### THE PROBLEM
According to the article on the Northwest One redevelopment, how much would each Sursum Corda family be paid in exchange for letting KSI Services Inc. redevelop the property?

### SOURCE EXTRACT
= Beginning of Section =
Northwest One is slated to be the first of as many as nine New Communities sites. Preliminary planning meetings are underway at Barry Farm in Ward 8 and in Lincoln Heights in Ward 7. Both of those communities are public housing projects, owned and operated by the city. But in Northwest One, nearly 10 of the 28 acres marked for redevelopment are owned by private interests that have yet to promise full cooperation.

The nearly six-acre Sursum Corda housing cooperative, which is owned by its residents, is the largest parcel. Sursum Corda residents have voted to permit KSI Services Inc. of Virginia to redevelop the property in exchange for payments of $80,000 per family. The deal must be approved by the U.S. Department of Housing and Urban Development, which holds the mortgage on the property and provides it with thousands of dollars a month in low-income rent subsidies.

KSI executives have told city officials that they want to remake Sursum Corda in accordance with the New Communities model, which calls on developers to reserve a third of new units for poor families earning less than 30 percent ($26,790) of the median income for the Washington area and a third for working-class families earning less than 80 percent ($71,440) of the median income. The rest can be sold for whatever the market will bear.

To make that model work financially, KSI has said it wants to replace Sursum Corda's 199 apartments and townhouses with more than 500 apartments and condominiums.

But that level of density is unacceptable to city officials, who propose to confine high-rise buildings and retail space to K and North Capitol streets while preserving the interior of the Northwest One site -- including the Sursum Corda property -- for low-density residential townhouses with yards for larger families. KSI is in discussions with the city.

Another stumbling block is Temple Court, a HUD-subsidized apartment building owned by Bush Construction Corp., also of Virginia. The 211-unit high-rise, which stands just south of Sursum Corda, recently failed its third health and safety inspection, making it a target for HUD foreclosure.

Bush executives have expressed an interest in paying off their HUD-insured mortgage, getting out of the low-income housing business and converting the property to luxury condominiums. Under that scenario, Temple Court residents probably would be forced to find homes elsewhere using HUD rent vouchers.

Stanley Jackson, the city's deputy mayor for planning and economic development, has tried to persuade Bush to sell the property to the city or rebuild it according to the New Communities model. So far, Jackson said, Bush executives have made "no substantial positive overtures."

"This is the hand that we've been dealt here. And we've got to play it out," Jackson said. "I'm just hopeful that people come around and see that this is truly a reasonable, good plan, and a plan that could work for everyone."
= End of Section =
### RECORDED INFORMATION
= Beginning of Section =
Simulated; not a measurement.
{"formula": "Y5CoZn4", "space_group": "P4/mmm", "property": "altermagnetism and spin splitting", "method": {"name": "r²SCAN", "program": "dft", "known_error": "Its classing of a given order agreed with a second analysis for all 137 antiferromagnets in our tests, so it is as sure as the calculated order and structure."}, "notes": ["The remaining notes are on the crystal's structure and ground state.", "r²SCAN can give a metal moments that are too large, or that the real one lacks, and can choose the wrong order."], "caution": "The crystal's structure or ground state is in some doubt; see the notes after the results.", "structure": {"cell": {"a": 3.526, "c": 17.733}, "sites": [["Y", "1a", 0, 0, 0], ["Y", "2g", 0, 0, 0.2029], ["Y", "2g", 0, 0, 0.4079], ["Co", "1d", 0.5, 0.5, 0.5], ["Zn", "2h", 0.5, 0.5, 0.1015], ["Zn", "2h", 0.5, 0.5, 0.3046]], "relaxed_in": "r²SCAN", "starting_structure": "a calculated one from the Alexandria database"}, "values": {"is_altermagnet": false, "largest_spin_moment_within_a_sphere_μB": 1.56}, "ground_state": {"method": "r²SCAN", "program": "dft", "energy_above_hull_meV_per_atom": 0, "magnetic_order": "antiferromagnetic", "kind_of_order_is_decided_in_this_method": false}, "notes_on_the_results": {"notes": ["In the calculated order, spins are parallel out to 17.63 Å, and opposed in all of the Co–Co pairs at 17.73 Å and in none at 17.98 Å. The real crystal's pattern can be another.", "It isn't an altermagnet, since a translation takes one spin's atoms to the other's, which makes the two spins' bands the same at every k-point. None of the orders that were searched is one.", "The remaining notes are on the crystal's structure and ground state.", "The magnetic order is undecided, since the lowest states are too close to rank with confidence."]}}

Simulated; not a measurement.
{"formula": "BaBi2Nb2O9", "space_group": "I4/mmm", "property": "lattice thermal conductivity", "of": {"temperature_K": 300}, "method": {"name": "harmonic phonons by finite displacements in r²SCAN", "program": "Our DFT code for the forces and phonopy 4.13 for the interpolation, with our own scripts for the force constants and sums", "known_error": "In our tests of r²SCAN, 11 of 136 crystals with a measured structure had an imaginary mode, and in 7 crystals whose lowest mode was at 20i to 73i cm⁻¹, VASP's lay within 9 cm⁻¹ of it."}, "notes": ["Wavevectors q are in the reciprocal axes of the conventional cell.", "The vibrations are calculated without spin–orbit coupling, which can shift them with such heavy atoms.", "The remaining notes are on the crystal's structure and ground state.", "The gap in r²SCAN is typically 20 to 30% too narrow, by our tests."], "caution": "Some of these results are doubtful; see the notes after them.", "structure": {"cell": {"a": 3.943, "c": 24.663}, "sites": [["Ba", "2a", 0, 0, 0], ["Bi", "4e", 0, 0, 0.2012], ["Nb", "4e", 0, 0, 0.4105], ["O", "2b", 0, 0, 0.5], ["O", "4d", 0, 0.5, 0.25], ["O", "4e", 0, 0, 0.3351], ["O", "8g", 0, 0.5, 0.0822]], "relaxed_in": "r²SCAN", "starting_structure": "a calculated one from the Open Quantum Materials Database"}, "values": {"conductivity_W_per_m_K": null}, "ground_state": {"method": "r²SCAN", "program": "our DFT code", "energy_above_hull_meV_per_atom": 21, "magnetic_order": "none"}, "notes_on_the_results": {"notes": ["No conductivity was calculated, since the Boltzmann equation needs every phonon to be real.", "There are imaginary modes at 3 of the 4 wavevectors that were calculated. The lowest calculated mode is 85i cm⁻¹ at q = (1/2, 1/2, 0). It has 54% of its kinetic energy on Bi and 45% on O, and moves the atoms mostly perpendicular to c. O moves furthest. So the crystal would distort at 0 K, unless zero-point motion prevents it. Heat can make such a structure stable, which harmonic phonons can't show.", "The remaining notes are on the crystal's structure and ground state.", "The crystal lies 21 meV per atom above another structure of this formula, one from the Materials Project in space group Cmc2_1."]}, "run_times": {"this_property": ["Our DFT code, r²SCAN single point (14 atoms, 200 k-points): 15 s on 4 vCPUs (AMD EPYC).", "Our DFT code, r²SCAN single point, 43 runs: from 13 s (14 atoms, 200 k-points) to 79 s (28 atoms, 100 k-points) on 16 vCPUs, summing to 22 min.", "Our DFT code, r²SCAN DFPT permittivity and Born charges with their ground state (14 atoms, 100 k-points, further k-points of its own for the field's response): 15 s on 16 vCPUs (AMD EPYC).", "phonopy, phonon spectrum and thermal properties from given force constants (14 atoms): 8 s on 4 vCPUs (Intel Xeon).", "phonopy, phonon density of states from given force constants (14 atoms): 4 s on 4 vCPUs (Intel Xeon).", "Together these used 5.9 vCPU-hours."]}}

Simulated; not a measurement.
{"formula": "Pb5Ti5O14", "space_group": "P1", "property": "effective masses", "method": {"name": "r²SCAN+U without spin–orbit coupling or phonons, as the bare bands' conductivity masses, averaged over each edge's carriers at 300 K", "program": "The DFT code and BoltzTraP2 26.3.1", "known_error": "We have no test on the edges of a gap that may lie between d levels, whose masses depend strongly on the functional and the U."}, "notes": ["A carrier's mass is the harmonic mean over directions.", "The distance to the next band is the least at one k-point, among the states within 0.1 eV of the edge.", "Spin–orbit coupling on its heavy atoms can change the masses markedly.", "Values are capped at 50 mₑ. A heavier mass is only rough, and the interpolation's noise can make it far too light.", "The calculated cell is nearly 5 copies of a smaller one. That folds the bands, so the next band can be the same one, brought from another wavevector.", "The remaining notes are on the crystal's structure and ground state.", "In our tests on oxides, the gap in r²SCAN with a U missed measured ones by 0.5 eV on average, and was about as often too wide as too narrow."], "values": {"electron_mass_mₑ": 2.2, "electron_masses_by_direction_mₑ": {"at 12° from [1−10]": 1.2, "at 13° from c": 1.9, "at 23° from [110]": "over 50"}, "electron_density_of_states_mass_mₑ": 5.4, "effective_density_of_conduction_states_at_300_K_per_cm3": 3.1e+20, "distance_to_the_next_conduction_band_eV": 0.31, "hole_mass_mₑ": 2.5, "hole_masses_by_direction_mₑ": {"at 9° from the normal to the ab plane": 1.4, "at 12° from b": 2.9, "at 15° from a": 7.3}, "hole_density_of_states_mass_mₑ": 3.9, "effective_density_of_valence_states_at_300_K_per_cm3": 2e+20, "distance_to_the_next_valence_band_eV": 2.09}, "structure": {"cell": {"a": 5.984, "b": 7.084, "c": 8.531, "alpha": 77.28, "beta": 72.55, "gamma": 82.97}, "sites": [["Pb", "1a", 0, 0, 0], ["Pb", "1a", 0.1809, 0.8261, 0.6362], ["Pb", "1a", 0.4118, 0.6263, 0.2192], ["Pb", "1a", 0.6119, 0.4287, 0.8151], ["Pb", "1a", 0.8041, 0.2217, 0.4086], ["Ti", "1a", 0.0508, 0.523, 0.0136], ["Ti", "1a", 0.227, 0.3495, 0.6018], ["Ti", "1a", 0.4349, 0.1352, 0.2091], ["Ti", "1a", 0.617, 0.9587, 0.7981], ["Ti", "1a", 0.8342, 0.7418, 0.4049], ["O", "1a", -0.0099, 0.2012, 0.6758], ["O", "1a", -0.0027, 0.682, 0.1818], ["O", "1a", 0.0919, 0.5851, 0.4852], ["O", "1a", 0.1906, 0.4904, 0.7849], ["O", "1a", 0.2019, 0.9861, 0.2852], ["O", "1a", 0.3009, 0.3759, 0.0864], ["O", "1a", 0.3985, 0.2872, 0.383], ["O", "1a", 0.42, 0.7749, 0.8882], ["O", "1a", 0.4811, 0.1855, 0.6855], ["O", "1a", 0.6007, 0.0796, 0.9834], ["O", "1a", 0.6085, 0.5835, 0.4812], ["O", "1a", 0.6922, 0.9775, 0.2859], ["O", "1a", 0.7958, 0.8845, 0.5874], ["O", "1a", 0.7959, 0.3962, 0.0804]], "relaxed_in": "r²SCAN+U (U = 1.4 eV on Ti)", "starting_structure": "a calculated one from the Alexandria database"}, "ground_state": {"method": "r²SCAN+U", "program": "dft", "energy_above_hull_meV_per_atom": 108, "magnetic_order": "none"}, "notes_on_the_results": {"notes": ["Electrons: 1.17 mₑ at 12° from [1−10], 1.95 at 13° from c and 730 at 23° from [110], with a harmonic mean of 2.19. Their density-of-states mass, with all bands and valleys, is 5.38 mₑ. At the edge's own wavevector, the next band lies 0.52 eV higher. Among the states within 0.1 eV of the edge, that vertical distance falls to about 0.31 eV."]}, "run_times": {"this_property": ["r²SCAN+U single point with band energies, 6 runs (24 atoms, 144 k-points): from 32 s (bands at 1 k-point) to 2.0 min (bands at 320 k-points) on 16 vCPUs (AMD EPYC), summing to 8.2 min.", "BoltzTraP2, band interpolation and Boltzmann transport (24 atoms, 3 bands, 626 irreducible k-points): 9 s on 4 vCPUs (AMD EPYC).", "Together these used 2.2 vCPU-hours."]}}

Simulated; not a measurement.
{"formula": "CsDyCdSe3", "space_group": "Cmcm", "property": "a lanthanide's 4f levels, the gap with them, and whether a valence holds", "method": {"name": "r²SCAN+U on the 4f shell, starting from the crystal as relaxed in r²SCAN+rVV10", "program": "our DFT code", "settings": {"U": 5, "valence": 3}, "run_in": "r²SCAN+U, with Dy³⁺ and U = 5 eV", "in_general": "The crystal is recalculated, unmoved, with U on the 4f electrons, their spins usually parallel, without spin–orbit coupling or multiplets. Gaps are mostly too narrow: at U = 5 eV, EuO gets 0.3 eV in its measured cell, against 0.9 measured (Steeneken, arXiv:1203.6771), and less if relaxed without U. Trivalent ions' 4f levels lie 1.5 to 2.5 eV too low against anions' states, which widens Ce³⁺'s gaps. Our DFT code or VASP gives the states and their weights on the 4f shell, and our own scripts steer the shell to its valence and read the levels from those weights.", "caveats": ["Against an anion's states this method often puts a trivalent ion's 4f levels 1.5 to 2.5 eV too low, as measured gaps show.", "The U of 5 eV was chosen here among published values, partly by the measured gaps of the lanthanides' sesquioxides, which may have included this crystal.", "Our PAW files hold the 4f electrons of Dy in the core, as those of a trivalent ion, so its 4f moments and levels are left out unless a method treats that shell by name."]}, "notes": ["Which orbitals are filled was chosen by a search in PBEsol+U, which doesn't prove that no filling is lower."], "values": {"band_gap_with_the_4f_electrons_by_r²SCAN+U_in_eV": 2.23, "position_of_the_highest_filled_4f_level_by_r²SCAN+U_in_eV": -4.3, "position_of_the_lowest_empty_4f_level_by_r²SCAN+U_in_eV": 2.2, "whether_the_4f_shell_keeps_its_valence_in_r²SCAN+U": true}, "structure": {"cell": {"a": 4.239, "b": 15.825, "c": 11.058}, "sites": [["Cs", "4c", 0, 0.257, 0.25], ["Dy", "4a", 0, 0, 0], ["Cd", "4c", 0, 0.543, 0.25], ["Se", "4c", 0, 0.9407, 0.25], ["Se", "8f", 0, 0.3792, 0.5439]], "relaxed_in": "r²SCAN+rVV10", "starting_structure": "a measured one from the Crystallography Open Database"}, "notes_on_the_results": {"notes": ["4f levels: our DFT code calculated the crystal again in r²SCAN+U, with U − J = 5 eV on Dy's 4f electrons, which are in the valence, without spin–orbit coupling and without moving an atom. It started Dy as Dy³⁺, 4f⁹, with all 4f spins parallel.", "The shell keeps that count. Its empty orbitals take 0.05 electrons more, by mixing with the neighbours' states.", "The highest filled 4f level is centred 4.3 eV below the top of the filled states that are less than half 4f, and the lowest empty one 2.2 eV above that top. Against an anion's states this method often puts a trivalent ion's 4f levels 1.5 to 2.5 eV too low, as measured gaps show.", "Band gap with the 4f electrons: 2.23 eV, from states that are 0% 4f to states that are 100% 4f.", "The spin moment on Dy is 5.02 μB, and the net spin moment 5.00 μB per formula unit. By Hund's rules the free ion has an orbital moment too, which is left out here, and which adds to the spin, for J = 15/2 and gJ = 10.00 μB."]}, "run_times": {"this_calculation": ["Our DFT code, r²SCAN+U ground state and band edges, after a search of 4f occupations in PBEsol+U (12 atoms, 20 k-points, spin-polarised): 2.7 min on 16 vCPUs (Intel Xeon)."]}}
= End of Section =
### PROBLEM SOLUTION
$80,000